For Unemployed Black Americans, MLK 'Dream' Unfinished

WASHINGTON - Fifty years after the "dream" of racial equality invoked by Martin Luther King at the March on Washington, the reality is that African-Americans still suffer the most unemployment.

Government statistics show the overall U.S. unemployment rate stood at 7.4% in July.

But while whites had a jobless rate of 6.6% last month, the rate was nearly double for blacks at 12.6%.

By comparison, the Hispanic, or Latino, minority fared better, with 9.1% unemployed.

Asian-Americans were the least affected by the woes in the U.S. labor market after the Great Recession; only 5.7% lacked jobs.

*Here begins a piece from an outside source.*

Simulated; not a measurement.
{"material": "F-43m SiC(110) on F-43m ScNiBi(110)", "family": "junctions of semiconductors and insulators", "design": {"substrate": "ScNiBi", "film": "SiC", "fit": 1}, "method": "One abrupt interface between two stoichiometric slabs in vacuum, at 0 K, with the film strained to the substrate. Each crystal was relaxed beforehand in r²SCAN+rVV10 in VASP. The learned potential PET-MAD ranked its faces and endings, and with D3 chose the arrangement, and but for a ferromagnet set the film's thinning and inner displacements and each slab's far face, which DFT holds as they are. r²SCAN+rVV10 in our DFT code (PAW, 480 eV, dipole correction) relaxed up to 6 Å on each side of the interface, and the same atoms of each slab alone, for up to three pairs of endings. The values are those of the pair with the highest work of separation less what its two cuts cost in the potential. Band edges are those of the unstrained bulk crystals in HSE06, plus any spin–orbit shift from r²SCAN in VASP, lined up by the atoms' potentials in each slab's middle, and followed to the interface along any field there.", "check_against_measurements": {"summary": "The valence offsets were compared with published measurements on 103 pairs, whatever face was measured, and the conduction offsets on 40, many of them derived from measured gaps. They were 0.91 and 0.93 eV off (root mean square). Half of the valence offsets were within 0.38 eV, but 19 missed by over 1 eV, and the worst by 3.9 eV. Sorted afterwards, those with a face that is said to be made neutral by a partly filled plane, or with a warning of a field, did no better than predicting no change, and those with a gap of over 6 eV were about 1.2 eV off. The work and the dipole are unchecked. About a fifth of the library was added after this comparison: most of its magnets, ordered alloys and semimetals, every crystal of over 24 atoms, and those with Pr, Nd or a noble gas.", "properties": {"valence offset": {"bar": "missed, with a mean error in a change of 0.92 eV, against a bar of 0.35 and 1.76 for predicting no change", "least_change_taken_as_resolved": "0.95 eV"}, "conduction offset": {"bar": "missed, with a mean error in a change of 0.70 eV, against a bar of 0.35 and 1.42 for predicting no change", "least_change_taken_as_resolved": "0.95 eV"}}}, "known_limit": "Our DFT code often warns that a k-mesh, which is shifted off Γ, lacks the crystal's symmetry. For 107 bulk crystals with that warning, the HSE06 gaps were within 0.1 eV of VASP's. Its effect on the slabs is untested.", "warnings": ["Spin–orbit coupling may close or invert ScNiBi's gap, which these edges don't allow for, so they may be out by a few tenths of an eV.", "Nothing tests whether the two crystals would react, or whether this interface could be grown. Other faces, endings or oxygen contents can give very different values."], "substrate": {"formula": "ScNiBi", "space_group": "F-43m", "lattice_lengths_A": [6.195, 6.195, 6.195], "face": "(110)", "cells_in_the_ending": 1, "outer_planes_before_relaxing": "ScNiBi, ScNiBi at 2.2 Å", "hse06_gap_eV": 0.2, "spin_orbit_coupling_included": true, "bare_ionisation_energy_eV": 3.84, "bare_electron_affinity_eV": 3.64}, "film": {"formula": "SiC", "space_group": "F-43m", "lattice_lengths_A": [4.35, 4.35, 4.35], "face": "(110)", "cells_in_the_ending": 1, "outer_planes_before_relaxing": "SiC, SiC at 1.5 Å", "hse06_gap_eV": 2.22, "spin_orbit_coupling_included": false, "bare_ionisation_energy_eV": 6.76, "bare_electron_affinity_eV": 4.54}, "fit": "2 cells of SiC(110) on 1 of ScNiBi(110), with [001] along [1-10], in 27.1 Å² and 81 atoms; the film is strained by +0.7% and +0.7% in the plane and −0.1% along its normal", "values": {"valence_offset_eV": -1.84, "conduction_offset_eV": 0.18, "work_of_separation_J_per_m2": 2.58, "shortest_distance_across_A": 2.02, "interface_dipole_eV": 1.08, "alignment": "straddling (type I), with the lower conduction edge in ScNiBi and the higher valence edge in ScNiBi"}, "standard_errors": {}, "definitions": {"valence_offset_eV": "The film's valence edge less the substrate's.", "conduction_offset_eV": "The film's conduction edge less the substrate's.", "work_of_separation_J_per_m2": "The energy to part the interface into two relaxed slabs, with the film still strained.", "shortest_distance_across_A": "The shortest distance between an atom of the substrate and one of the film.", "interface_dipole_eV": "How far joining raises the film's levels against the substrate's, from where a common vacuum level puts them."}, "search": ["the learned potential PET-MAD, with D3's dispersion, relaxed 32 placings, and has a work of separation of 2.58 J/m² for this one", "ScNiBi ends, before relaxing and in one cell of its face, in ScNiBi, ScNiBi at 2.2 Å", "SiC ends, before relaxing and in one cell of its face, in SiC, SiC at 1.5 Å"], "other_endings": [], "bonding": "shortest distance across 2.02 Å (C–Ni, the film's atom first); contacts within 1.17 times their covalent radii and 0.7 Å of both atoms' shortest: C–Ni 3.7 per nm² at 2.02 Å, C–Sc 3.7 per nm² at 2.30 Å, Si–Ni 7.4 per nm² at 2.33–2.70 Å, Si–Bi 3.7 per nm² at 2.84 Å, Si–Sc 7.4 per nm² at 2.86–2.90 Å", "structure": {"cell_A": [[4.381, 0.0, 0.0], [0.0, 6.195, 0.0], [0.0, 0.0, 56.0]], "symbols": "Sc Ni Bi Sc Ni Bi Sc Ni Bi Sc Ni Bi Sc Ni Bi Sc Ni Bi Sc Ni Bi Sc Ni Bi Sc Ni Bi Sc Ni Bi Sc Ni Bi Si C Si C Si C Si C Si C Si C Si C Si C Si C Si C Si C Si C Si C Si C Si C Si C Si C Si C Si C Si C Si C Si C Si C Si C", "substrate_atoms": 33, "positions_from_the_learned_potential_A": [[4.38, 0.11, 7.88], [2.19, 1.65, 7.95], [0.0, 3.16, 7.57], [2.19, 3.09, 9.89], [0.0, 4.64, 9.94], [2.19, 6.18, 9.97], [0.0, 0.0, 12.14], [2.19, 1.55, 12.14], [0.0, 3.1, 12.13], [2.19, 3.1, 14.31], [0.0, 4.65, 14.31], [2.19, 0.0, 14.31], [4.38, 0.0, 16.5], [2.19, 1.55, 16.5], [0.0, 3.1, 16.5], [2.19, 3.1, 18.69], [4.38, 4.65, 18.69], [2.19, 0.0, 18.69], [0.0, 0.0, 20.88], [2.19, 1.55, 20.88], [4.38, 3.1, 20.88], [2.19, 3.1, 23.07], [0.0, 4.65, 23.07], [2.19, 0.0, 23.07], [0.01, 0.01, 25.28], [2.18, 1.54, 25.26], [4.37, 3.1, 25.23], [2.16, 3.1, 27.36], [0.02, 4.68, 27.39], [2.24, 6.19, 27.52], [0.36, 5.92, 29.92], [2.2, 1.5, 29.77], [4.32, 2.96, 29.41], [0.25, 4.82, 48.2], [3.81, 3.27, 48.43], [2.66, 3.27, 46.97], [1.6, 4.82, 46.94], [0.47, 4.82, 45.37], [3.76, 3.28, 45.39], [2.67, 3.28, 43.86], [1.58, 4.82, 43.85], [0.47, 4.82, 42.32], [3.76, 3.27, 42.32], [2.66, 3.27, 40.79], [1.57, 4.82, 40.79], [0.47, 4.82, 39.25], [3.76, 3.27, 39.25], [2.66, 3.27, 37.71], [1.57, 4.82, 37.71], [0.47, 4.82, 36.18], [3.77, 3.27, 36.18], [2.66, 3.27, 34.66], [1.58, 4.82, 34.65], [0.49, 4.81, 33.11], [3.77, 3.28, 33.11], [2.58, 3.3, 31.65], [1.57, 4.85, 31.58], [0.25, 1.72, 48.2], [3.81, 0.17, 48.43], [2.66, 0.17, 46.97], [1.6, 1.72, 46.94], [0.47, 1.73, 45.37], [3.76, 0.18, 45.39], [2.67, 0.18, 43.86], [1.58, 1.73, 43.85], [0.47, 1.73, 42.32], [3.76, 0.18, 42.32], [2.66, 0.18, 40.79], [1.57, 1.73, 40.79], [0.47, 1.73, 39.25], [3.76, 0.18, 39.25], [2.66, 0.18, 37.71], [1.57, 1.73, 37.71], [0.47, 1.72, 36.18], [3.76, 0.18, 36.18], [2.66, 0.17, 34.66], [1.57, 1.73, 34.64], [0.46, 1.73, 33.1], [3.81, 0.16, 33.13], [2.59, 0.18, 31.71], [1.61, 1.72, 31.68]], "relaxed_positions_A": [[4.38, 0.11, 7.88], [2.19, 1.65, 7.95], [0.0, 3.16, 7.57], [2.19, 3.09, 9.89], [0.0, 4.64, 9.94], [2.19, 6.18, 9.97], [0.0, 0.0, 12.14], [2.19, 1.55, 12.14], [0.0, 3.1, 12.13], [2.19, 3.1, 14.31], [0.0, 4.65, 14.31], [2.19, 0.0, 14.31], [4.38, 0.0, 16.5], [2.19, 1.55, 16.5], [0.0, 3.1, 16.5], [2.19, 3.1, 18.69], [4.38, 4.65, 18.69], [2.19, 0.0, 18.69], [0.0, 0.0, 20.88], [2.19, 1.55, 20.88], [4.38, 3.1, 20.88], [2.19, 3.1, 23.07], [0.0, 4.65, 23.07], [2.19, 0.0, 23.07], [0.01, -0.01, 25.28], [2.19, 1.52, 25.27], [4.37, 3.09, 25.23], [2.16, 3.08, 27.37], [0.02, 4.64, 27.41], [2.23, 6.17, 27.51], [0.36, 5.87, 29.91], [2.16, 1.47, 29.77], [4.31, 2.94, 29.45], [0.25, 4.85, 48.22], [3.81, 3.3, 48.46], [2.66, 3.3, 47.0], [1.6, 4.85, 46.97], [0.47, 4.86, 45.39], [3.76, 3.31, 45.42], [2.66, 3.31, 43.88], [1.57, 4.86, 43.88], [0.47, 4.86, 42.35], [3.76, 3.31, 42.35], [2.66, 3.31, 40.81], [1.57, 4.86, 40.81], [0.47, 4.86, 39.28], [3.76, 3.31, 39.27], [2.66, 3.31, 37.74], [1.57, 4.86, 37.74], [0.47, 4.86, 36.2], [3.76, 3.31, 36.2], [2.66, 3.31, 34.67], [1.57, 4.86, 34.68], [0.49, 4.85, 33.12], [3.76, 3.32, 33.14], [2.59, 3.34, 31.67], [1.56, 4.88, 31.6], [0.25, 1.76, 48.22], [3.81, 0.21, 48.46], [2.66, 0.21, 47.0], [1.6, 1.76, 46.97], [0.47, 1.76, 45.39], [3.76, 0.21, 45.42], [2.66, 0.21, 43.88], [1.57, 1.76, 43.88], [0.47, 1.76, 42.35], [3.76, 0.21, 42.35], [2.66, 0.21, 40.81], [1.57, 1.76, 40.81], [0.47, 1.76, 39.28], [3.76, 0.21, 39.27], [2.66, 0.21, 37.74], [1.57, 1.76, 37.74], [0.47, 1.76, 36.2], [3.76, 0.21, 36.2], [2.66, 0.21, 34.67], [1.57, 1.76, 34.66], [0.45, 1.77, 33.11], [3.8, 0.21, 33.14], [2.58, 0.21, 31.7], [1.61, 1.77, 31.69]], "largest_force_eV_per_A": 0.024}, "run_times": ["structure search with the learned potential PET-MAD and D3 (81 atoms): 205 s on 16 vCPUs (AMD EPYC).", "r²SCAN+rVV10 potentials and edges of a bulk crystal in our DFT code, 2 runs (2 to 3 atoms): 6 to 10 s each on 16 vCPUs (AMD EPYC, Intel Xeon).", "HSE06 band edges of a bulk crystal in our DFT code, 2 runs (2 to 3 atoms): 7 to 8 s each on 16 vCPUs (AMD EPYC, Intel Xeon).", "r²SCAN+rVV10 relaxation of a slab in our DFT code, 3 runs (33 to 81 atoms): 25 to 186 s each on 16 vCPUs (AMD EPYC).", "r²SCAN+rVV10 single point of a slab in our DFT code, 3 runs (33 to 81 atoms): 17 to 84 s each on 16 vCPUs (AMD EPYC)."]}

"Discriminations against African-Americans are still very pervasive, it's a major force of the economy," said Heather McGhee, vice president of Demos, a Washington-based think tank on equal rights.

The yawning gap between majority whites and blacks is nothing new and has persisted through periods of economic expansion and recession.

Since 1972 the jobless rate for blacks has held at roughly double that of the entire workforce.

Even at the end of 2000, amid full employment in the U.S., when the jobless rate was 3.9%, 7.3% of African-American workers were unemployed.

The weight of this joblessness has pushed blacks into the majority of the 27.6% of Americans living in poverty, although they represent only 13% of the population of some 316 million.